On Wed, Apr 24, 2024 at 11:21:52AM +0100, Ferruh Yigit wrote:
> On 4/23/2024 9:56 PM, Mattias Rönnblom wrote:
> > On 2024-04-23 13:15, Ferruh Yigit wrote:
> >> On 4/23/2024 10:08 AM, Mattias Rönnblom wrote:
> >>> Cache align Rx and Tx queue struct to avoid false sharing.
> >>>
> >>> RX struct happens to be 64 bytes on x86_64 already, so cache
> >>> alignment makes no change there, but it does on 32-bit ISAs.
> >>>
> >>> TX struct is 56 bytes on x86_64.
> >>>
> >>
> >> Hi Mattias,
> >>
> >> No objection to the patch. Is the improvement theoretical or do you
> >> measure any improvement practically, if so how much is the
> >> improvement?
> >>
> > 
> > I didn't run any benchmarks.
> > 
> > Two cores storing to a (falsely) shared cache line on a per-packet
> > basis is going to be very expensive, at least for "light touch"
> > applications.
> > 
> 
> ack I expect for af_packet bottleneck is the kernel side, so I don't
> expect any visible improvement practically, but OK to fix this
> theoretical issue.
> 
> >>> Both structs keep counters, and in the RX case they are updated even
> >>> for empty polls.
> >>>
> >>
> >> Do you think does it help if move 'rx_pkts' & 'rx_bytes' update within
> >> the loop?
> >>
> > 
> > No, why?
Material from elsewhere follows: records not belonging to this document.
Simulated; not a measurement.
{"formula": "K2H2Se", "space_group": "C2/c", "property": "spin–orbit splittings at the band edges", "method": {"name": "r²SCAN with spin–orbit coupling", "program": "dft", "known_error": "In our tests on 11 semiconductors with no atom heavier than tellurium, r²SCAN's split-off energies were typically 5% under the measured ones (in Carrier and Wei, arXiv:cond-mat/0403409), while its gaps are usually too narrow, and its spin splittings have had only one test against measurement (Sakano et al., arXiv:1205.3005)."}, "notes": ["The bands, and so the gap, were made self-consistent with spin–orbit coupling, with no atom moved.", "The crystal has an inversion, which with time reversal keeps every level twofold, so no band's spins are split.", "Coordinates of k are in the reciprocal axes of the conventional cell.", "The remaining notes are on the crystal's structure and ground state.", "The gap in r²SCAN is typically 20 to 30% too narrow, by our tests."], "structure": {"cell": {"a": 9.573, "b": 5.412, "c": 9.428, "beta": 110.88}, "sites": [["K", "8f", 0.1267, 0.2337, 0.127], ["H", "8f", 0.2216, 0.2986, 0.4805], ["Se", "4e", 0, 0.7276, 0.25]], "relaxed_in": "r²SCAN", "starting_structure": "a calculated one from the Alexandria database"}, "values": {"r²SCAN_gap_without_the_coupling_eV": 4.02, "r²SCAN_gap_with_the_coupling_eV": 4.0, "valence_top_at": "near k = (0.78, 0.22, −0.19)", "conduction_bottom_at": "zone-boundary point k = (1, 0, 0)", "valence_spin_splitting_meV": 0, "valence_spin_splitting_coefficient_α_eV_Å": 0, "conduction_spin_splitting_meV": 0, "conduction_spin_splitting_coefficient_α_eV_Å": 0}, "ground_state": {"method": "r²SCAN", "program": "dft", "energy_above_hull_meV_per_atom": 0, "magnetic_order": "none"}, "notes_on_the_results": {"notes": ["Without the coupling, neither edge is a threefold level that lies clear of the other bands, so no split-off energy is given."]}, "run_times": {"this_property": ["r²SCAN+SOC single point with band energies (10 atoms, 50 k-points, with a search for the band edges over many further k-points): 9 s on 16 vCPUs (AMD EPYC)."]}}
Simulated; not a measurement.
{"formula": "Be(NH3)4Cl2", "space_group": "Pna2_1", "property": "Bader charges", "method": {"name": "r²SCAN+rVV10, with Bader's analysis of the density", "program": "our DFT code", "known_error": "In our tests on over 100 crystals, our DFT code's and VASP's mean charges of an element differed by 0.01 e in the median, and by about 0.3 e at most, in perchlorates, where our DFT code's match a calculation with all the electrons."}, "notes": ["A Bader charge is not an oxidation state: in a salt it's usually smaller, and in an alloy it also counts how the atoms share the space.", "Our own script averages the atoms' charges, and gives any maximum of the density on a bond between two like atoms of a non-metal or metalloid to those atoms.", "The remaining notes are on the crystal's structure and ground state.", "In a crystal of molecules, the gap in r²SCAN+rVV10 was typically 35 to 45% narrower than by G₀W₀ in our tests."], "structure": {"cell": {"a": 9.271, "b": 11.74, "c": 6.61}, "sites": [["Be", "4a", 0.2447, 0.0773, 0.0013], ["N", "4a", 0.0583, 0.0944, 0.0078], ["N", "4a", 0.1783, 0.6237, 0.7233], ["N", "4a", 0.1892, 0.6592, 0.3078], ["N", "4a", 0.2143, 0.4357, 0.4647], ["H", "4a", 0.0035, 0.0186, 1.0095], ["H", "4a", 0.0263, 0.1385, 0.1334], ["H", "4a", 0.0231, 0.1379, 0.8835], ["H", "4a", 0.0738, 0.6485, 0.7022], ["H", "4a", 0.0795, 0.656, 0.2959], ["H", "4a", 0.134, 0.404, 0.5533], ["H", "4a", 0.1754, 0.559, 0.8279], ["H", "4a", 0.186, 0.4179, 0.3177], ["H", "4a", 0.2172, 0.7424, 0.3338], ["H", "4a", 0.1974, 0.8855, -0.0064], ["H", "4a", 0.2322, 0.6895, 0.7894], ["H", "4a", 0.2673, 0.1401, 0.6703], ["Cl", "4a", 0.0319, 0.1819, 0.5002], ["Cl", "4a", 0.1487, 0.3887, 0.9851]], "relaxed_in": "r²SCAN+rVV10", "starting_structure": "a calculated one from the Materials Project"}, "values": {"mean_charges_e": {"Be": 1.73, "N": -1.34, "H": 0.43, "Cl": -0.79}, "mean_basin_volumes_Å3": {"Be": 1.5, "N": 16.1, "H": 3.6, "Cl": 35.0}}, "ground_state": {"method": "r²SCAN+rVV10", "program": "our DFT code", "energy_above_hull_meV_per_atom": 0, "magnetic_order": "none"}, "run_times": {"this_property": ["Our DFT code, r²SCAN+rVV10 single point with Bader charges (76 atoms, 60 k-points): 30 s on 16 vCPUs (AMD EPYC)."]}}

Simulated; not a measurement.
{"formula": "TiNb2Pt", "space_group": "P4_2/mmc", "property": "orbital make-up of the electronic states", "method": {"name": "r²SCAN, with Löwdin's projections of the states", "program": "our DFT code", "known_error": "In our tests on 61 crystals, our DFT code and VASP agreed within 0.05 eV on a centre and 1 point on a share nine times in ten, but another choice of orbitals often changes a share by 10 to 60% of itself, and typically moves a centre by 0.1 eV, or by 0.3 for an early metal's d and 0.7 for a metal's p."}, "notes": ["Our DFT code projects the states on free atoms' orbitals, made orthogonal by Löwdin's method, and our own script averages over energy, so counts and shares are approximate.", "A shell's centre is the mean energy of the middle 80% of its filled states, over all its element's atoms, and its marks are the means around their 10% and 90% points. Its count includes its share of the bonds, so a formally empty shell has one too.", "Energies are from the Fermi level, and states are counted down to −12 eV, or −17 for Ti 3d and Nb 4d. A shell may have gaps between its marks, so its centre is a mean and needn't be a level. Weight in a distant band can pull a mark far out, and the centre too.", "Densities of states are of both spins, and are converged to about 5%, except beside narrow peaks and in dips. Those at the Fermi level are averaged over about 0.1 eV, so beside a steep edge they take in its tail.", "The rest of the states lies in shells that aren't named, such as most elements' outer s, or in no orbital, as between the atoms. Most metals' empty p shells aren't projected on, so their neighbours' counts and shares take in part of that weight.", "These states are calculated without spin–orbit coupling, which would split Pt 5d."], "values": {"filled_shells": {"Ti 3d": {"electrons_per_atom": 2.8, "centre_eV": -1.5, "lower_mark_eV": -4.5, "upper_mark_eV": -0.3}, "Nb 4d": {"electrons_per_atom": 4.3, "centre_eV": -2.34, "lower_mark_eV": -5.1, "upper_mark_eV": -0.7}, "Pt 5d": {"electrons_per_atom": 8.7, "centre_eV": -4.39, "lower_mark_eV": -5.1, "upper_mark_eV": -2.6}}, "states_at_the_fermi_level_per_eV_per_atom": 0.62, "mean_states_per_eV_per_atom_in_ranges_from_the_fermi_level": {"−1.5 to 0 eV": 0.95, "−0.3 to 0 eV": 0.56, "0 to 0.3 eV": 0.83, "0 to 1.5 eV": 0.97}, "shares_at_the_fermi_level_percent": {"Nb 4d": 51, "Ti 3d": 30, "Pt 5d": 10, "the rest": 9}, "states_at_the_fermi_level_per_eV_per_atom_of_its_element": {"Ti 3d": 0.73, "Nb 4d": 0.63, "Pt 5d": 0.26}}, "structure": {"cell": {"a": 5.131, "c": 5.121}, "sites": [["Ti", "2e", 0, 0, 0.25], ["Nb", "4k", 0.2497, 0.5, 0.5], ["Pt", "2c", 0, 0.5, 0]], "relaxed_in": "r²SCAN", "starting_structure": "a calculated one from the Open Quantum Materials Database"}, "ground_state": {"method": "r²SCAN", "program": "our DFT code", "energy_above_hull_meV_per_atom": 12, "magnetic_order": "none"}, "notes_on_the_results": {"notes": ["Within 1.5 eV of the Fermi level the density of states, per eV and atom and averaged over about 0.1 eV, is highest (1.47) at +0.45 eV. It stays above half of that from +0.12 to +1.23 eV. Within 1.5 eV of the Fermi level it is lowest (0.43) at the upper end of that range.", "The remaining notes are on the crystal's structure and ground state.", "The crystal lies 12 meV per atom above another structure of this formula, one built by analogy with a form of TiV₂Pt, in space group Ama2."]}, "run_times": {"this_property": ["Our DFT code, r²SCAN single point with density of states (8 atoms, 7×7×7 k-mesh, 13×13×13 k-mesh for the density of states): 15 s on 16 vCPUs (AMD EPYC)."]}}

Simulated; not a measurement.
{"formula": "KSc5S8", "space_group": "C2/m", "property": "Bader charges", "method": {"name": "r²SCAN, with Bader's analysis of the density", "program": "our DFT code", "known_error": "In our tests on over 100 crystals, our DFT code's and VASP's mean charges of an element differed by 0.01 e in the median, and by about 0.3 e at most, in perchlorates, where our DFT code's match a calculation with all the electrons."}, "notes": ["Sites are numbered by element in the order of the structure's list, and are given only where an element's atoms differ by 0.05 e or more.", "A Bader charge is not an oxidation state: in a salt it's usually smaller, and in an alloy it also counts how the atoms share the space.", "Our own script averages the atoms' charges, and gives any maximum of the density on a bond between two like atoms of a non-metal or metalloid to those atoms.", "The remaining notes are on the crystal's structure and ground state.", "The gap in r²SCAN is typically 20 to 30% too narrow, by our tests."], "structure": {"cell": {"a": 19.142, "b": 3.733, "c": 9.166, "beta": 104.95}, "sites": [["K", "2a", 0, 0, 0], ["Sc", "2d", 0, 0.5, 0.5], ["Sc", "4i", 0.1555, 0, 0.4562], ["Sc", "4i", 0.2042, 0, 0.8414], ["S", "4i", 0.0784, 0, 0.6481], ["S", "4i", 0.2674, 0, 0.3503], ["S", "4i", 0.3313, 0, 0.0094], ["S", "4i", 0.4188, 0, 0.6883]], "relaxed_in": "r²SCAN", "starting_structure": "a calculated one from the Alexandria database"}, "values": {"mean_charges_e": {"K": 0.88, "Sc": 1.87, "S": -1.28}, "charges_of_unlike_sites_e": {"S1": -1.28, "S2": -1.34, "S3": -1.24, "S4": -1.27}, "mean_basin_volumes_Å3": {"K": 24.1, "Sc": 10.1, "S": 30.2}}, "ground_state": {"method": "r²SCAN", "program": "our DFT code", "energy_above_hull_meV_per_atom": 13, "magnetic_order": "none"}, "run_times": {"this_property": ["Our DFT code, r²SCAN single point with Bader charges (14 atoms, 144 k-points): 12 s on 16 vCPUs (Intel Xeon)."]}}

Wouldn't that be worse? Especially since rx_pkts and rx_bytes
> > are declared volatile, so you are forcing a load-modify-store cycle for
> > every increment.
> > 
> 
> My intention was to prevent updating stats in empty polls, I thought
> stats will be hot in the cache but won't work with volatile.
> 
Yes, it will. Volatile only prevents caching in registers, it does not
affect the storing of data within the cache hierarchy. Reads/writes of
stats on empty polls should indeed hit the L1 as expected. However, that is
still less efficient than just doing a register increment which could
theoretically be the result without the volatile.